**EXERCISE DIRECTIONS**
Locate the line that contains "Measurements on Ga2S3" in the entries below, then repeat it and every following line through the line that contains "Within r2SCAN meta-GGA, Sr3RhO5", exactly, and no others.

**SUPPLIED MATERIAL**

..........

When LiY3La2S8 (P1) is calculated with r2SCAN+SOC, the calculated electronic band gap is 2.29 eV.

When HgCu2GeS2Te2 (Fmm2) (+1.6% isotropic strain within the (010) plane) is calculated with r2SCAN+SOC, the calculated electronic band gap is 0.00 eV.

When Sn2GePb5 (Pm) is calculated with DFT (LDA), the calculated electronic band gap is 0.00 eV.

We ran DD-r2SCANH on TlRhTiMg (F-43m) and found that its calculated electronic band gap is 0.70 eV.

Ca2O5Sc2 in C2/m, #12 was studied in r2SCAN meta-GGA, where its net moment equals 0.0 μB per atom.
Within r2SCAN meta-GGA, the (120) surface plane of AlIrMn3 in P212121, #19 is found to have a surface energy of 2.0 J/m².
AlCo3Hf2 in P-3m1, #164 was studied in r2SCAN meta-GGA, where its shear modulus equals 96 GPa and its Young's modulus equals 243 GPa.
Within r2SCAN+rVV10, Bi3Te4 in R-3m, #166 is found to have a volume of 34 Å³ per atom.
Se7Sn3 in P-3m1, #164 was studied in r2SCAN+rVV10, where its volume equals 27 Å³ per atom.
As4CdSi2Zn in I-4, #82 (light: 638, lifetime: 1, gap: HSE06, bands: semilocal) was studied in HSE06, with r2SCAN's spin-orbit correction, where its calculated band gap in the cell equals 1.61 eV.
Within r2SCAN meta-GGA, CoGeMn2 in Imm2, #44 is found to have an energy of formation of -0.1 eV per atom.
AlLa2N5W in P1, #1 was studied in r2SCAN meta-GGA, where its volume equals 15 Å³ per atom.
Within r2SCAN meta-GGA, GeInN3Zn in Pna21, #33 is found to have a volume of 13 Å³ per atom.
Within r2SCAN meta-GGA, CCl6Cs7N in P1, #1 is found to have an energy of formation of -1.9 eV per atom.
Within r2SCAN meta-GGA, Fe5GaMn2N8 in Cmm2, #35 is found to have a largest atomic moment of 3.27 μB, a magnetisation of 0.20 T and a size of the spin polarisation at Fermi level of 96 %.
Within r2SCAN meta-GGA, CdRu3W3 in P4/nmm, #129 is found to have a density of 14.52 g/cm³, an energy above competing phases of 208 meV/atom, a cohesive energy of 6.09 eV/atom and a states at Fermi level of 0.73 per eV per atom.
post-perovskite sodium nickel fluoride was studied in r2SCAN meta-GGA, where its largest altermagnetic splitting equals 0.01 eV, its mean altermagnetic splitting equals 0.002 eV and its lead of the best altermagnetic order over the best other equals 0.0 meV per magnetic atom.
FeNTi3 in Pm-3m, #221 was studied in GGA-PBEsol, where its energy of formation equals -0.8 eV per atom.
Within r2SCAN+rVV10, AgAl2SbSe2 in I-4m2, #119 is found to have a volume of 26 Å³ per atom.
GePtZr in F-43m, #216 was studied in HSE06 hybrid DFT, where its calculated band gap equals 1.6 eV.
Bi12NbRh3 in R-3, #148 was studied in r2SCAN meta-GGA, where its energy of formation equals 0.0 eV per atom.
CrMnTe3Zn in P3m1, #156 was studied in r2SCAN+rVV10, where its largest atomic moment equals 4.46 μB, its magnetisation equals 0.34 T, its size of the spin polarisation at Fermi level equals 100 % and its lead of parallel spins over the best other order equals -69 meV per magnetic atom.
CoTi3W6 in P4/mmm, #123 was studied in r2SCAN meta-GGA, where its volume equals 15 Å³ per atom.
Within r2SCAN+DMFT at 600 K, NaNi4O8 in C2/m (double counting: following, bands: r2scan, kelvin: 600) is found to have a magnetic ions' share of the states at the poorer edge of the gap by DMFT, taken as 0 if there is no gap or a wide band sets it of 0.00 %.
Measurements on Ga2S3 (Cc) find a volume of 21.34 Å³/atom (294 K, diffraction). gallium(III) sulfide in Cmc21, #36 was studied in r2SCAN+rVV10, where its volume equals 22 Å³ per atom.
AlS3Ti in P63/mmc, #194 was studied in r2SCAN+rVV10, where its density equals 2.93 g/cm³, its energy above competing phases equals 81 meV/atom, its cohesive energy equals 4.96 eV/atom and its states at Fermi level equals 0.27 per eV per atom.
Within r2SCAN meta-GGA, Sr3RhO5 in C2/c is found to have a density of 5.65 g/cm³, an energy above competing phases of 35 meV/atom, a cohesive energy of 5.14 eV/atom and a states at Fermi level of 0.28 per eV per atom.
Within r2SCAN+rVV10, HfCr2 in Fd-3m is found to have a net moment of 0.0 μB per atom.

..........

**TASK RESULT**
Measurements on Ga2S3 (Cc) find a volume of 21.34 Å³/atom (294 K, diffraction). gallium(III) sulfide in Cmc21, #36 was studied in r2SCAN+rVV10, where its volume equals 22 Å³ per atom.
AlS3Ti in P63/mmc, #194 was studied in r2SCAN+rVV10, where its density equals 2.93 g/cm³, its energy above competing phases equals 81 meV/atom, its cohesive energy equals 4.96 eV/atom and its states at Fermi level equals 0.27 per eV per atom.
Within r2SCAN meta-GGA, Sr3RhO5 in C2/c is found to have a density of 5.65 g/cm³, an energy above competing phases of 35 meV/atom, a cohesive energy of 5.14 eV/atom and a states at Fermi level of 0.28 per eV per atom.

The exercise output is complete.